Seneca, Moral Letters 32.3


Would you know what makes men greedy for the future? It is because no one has yet found himself. Your parents, to be sure, asked other blessings for you; but I myself pray rather that you may despise all those things which your parents wished for you in abundance. Their prayers plunder many another person, simply that you may be enriched. Whatever they make over to you must be removed from someone else.
 
I pray that you may get such control over yourself that your mind, now shaken by wandering thoughts, may at last come to rest and be steadfast, that it may be content with itself and, having attained an understanding of what things are truly good—and they are in our possession as soon as we have this knowledge—that it may have no need of added years. 
 
He has at length passed beyond all necessities—he has won his honorable discharge and is free—who still lives after his life has been completed. Farewell. 

—from Seneca, Moral Letters 32 
 
The tree is content to grow in its spot of soil and to taste of the sun, simply being a tree. The bird is content to live in the branches of the tree and to nibble on some of its fruit, simply being a bird. 
 
And a man feels the need to cut down all the trees and to hunt down all the birds, because he has not yet learned to be content with simply being a man.
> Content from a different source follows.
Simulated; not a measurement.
{"formula": "Sr9Sb3N2", "space_group": "P-3m1", "property": "Mössbauer parameters", "of": {"nucleus": "121Sb"}, "method": {"name": "r²SCAN+rVV10", "program": "dft", "known_error": "In our tests its isomer shifts missed 16 measured ones by 0.5 mm/s on average, and its quadrupole couplings missed 83 measured ones of various elements, three of them Sb's, by 10% in the median."}, "notes": ["The parameters are for atoms at rest. Velocities are for the γ ray of 37.13 keV. The coupling is eQVzz, for the ground level's tabulated quadrupole moment Q of −543 mb (Stone, IAEA, INDC(NDS)-0833, 2021). A site's number counts its element's sites in the structure's order.", "The isomer shift is against InSb, from the density at the nucleus by a straight line that is fitted to the measured shifts of 16 sites. In our tests that line put InSb itself at +0.47 mm/s, and not at zero. How well it ranks similar crystals hasn't been tested.", "Spin–orbit coupling is left out, which can move the gradients at and beside Sb. In our tests it moved some heavy elements' by next to nothing, and Bi's in Bi₂Se₃ by over half."], "caution": "Some of these results are doubtful; see the notes after them.", "values": {"sites": {"Sb1": {"isomer_shift_mm_per_s": 1.47, "quadrupole_coupling_mm_per_s": -0.37, "Vzz_1e21_V_per_m2": 0.84, "asymmetry": 0, "Vzz_axis": "along c"}, "Sb2": {"isomer_shift_mm_per_s": 1.39, "quadrupole_coupling_mm_per_s": 0.18, "Vzz_1e21_V_per_m2": -0.42, "asymmetry": 0, "Vzz_axis": "along c"}}, "mean_isomer_shift_mm_per_s": 1.42}, "structure": {"cell": {"a": 7.369, "c": 9.023}, "sites": [["Sr", "3e", 0.5, 0, 0], ["Sr", "6i", 0.1722, 0.8278, 0.3254], ["Sb", "1a", 0, 0, 0], ["Sb", "2d", "1/3", "2/3", 0.6662], ["N", "2d", "1/3", "2/3", 0.1688]], "relaxed_in": "r²SCAN+rVV10", "starting_structure": "a calculated one from the Alexandria database"}, "ground_state": {"method": "r²SCAN+rVV10", "program": "dft", "energy_above_hull_meV_per_atom": 56, "magnetic_order": "none"}, "notes_on_the_results": {"notes": ["At Sb2, a coarser mesh of k-points changes the quadrupole coupling by 0.02 mm/s.", "By Löwdin's projections, Sb1's valence shell holds 1.46 s and 3.89 p electrons, of which the p orbital along the axis of Vzz holds 1.30 electrons, and the two across it 1.30 each on average; Sb2's valence shell holds 1.47 s and 3.89 p electrons, of which the p orbital along the axis of Vzz holds 1.30 electrons, and the two across it 1.30 each on average. These counts move charge from anions to cations, so they compare only between sites with like neighbours, and to about 0.03 electron. In our tests an imbalance of under 0.2 electron followed the gradient poorly. In a few test crystals an s electron was worth about −19 mm/s of shift, and a p electron +1."]}, "run_times": {"this_property": ["r²SCAN+rVV10 single point with electric field gradients, 2 runs (14 atoms): 14 s (288 k-points) and 18 s (525 k-points) on 16 vCPUs (AMD EPYC).", "r²SCAN+rVV10 single point (14 atoms, 288 k-points): 18 s on 16 vCPUs (AMD EPYC).", "Together these used 13 vCPU-minutes."]}}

He is gifted with reason so he might freely be aware of his own nature, and yet in choosing ignorance he is frantically grasping at anything and everything beyond himself.
 
My lust for continual acquisition and consumption is built upon the premise that success always requires defeating someone else, which in tun arises from my failure to recognize the good that is already within my soul. I rely on the promise that, somewhere down the line, everything will eventually fall into place for me, the whole time forgetting how no amount of hoarding will ever make a man any better. 
 
Most of our parents did it, and now most of us are following the same path: the first twenty years spent just preparing to enter the fray, then another twenty years of fighting to climb the ladder, then another twenty years of kicking at anyone who is still at your heels, then a final twenty years of watching all those vanities fade away. 
 
It doesn’t sound so appealing when you strip away the glamor. And now try sleeping at night when you remember how many people you abused, betrayed, and abandoned during your glorious journey. 
 
Pursue it if you believe you must, but I will go a different route. I work in humdrum ways to treat each moment with appreciation, and to advance with tiny steps toward a time when I no longer feel the longing for more time. Did I do it with all the understanding and love at my disposal? Then it hardly matters where it happened, who noticed it, or how long it lasted. 
 
Some would insist that freedom means getting everything you want, while others are wise enough to know that freedom means being relieved of any further want.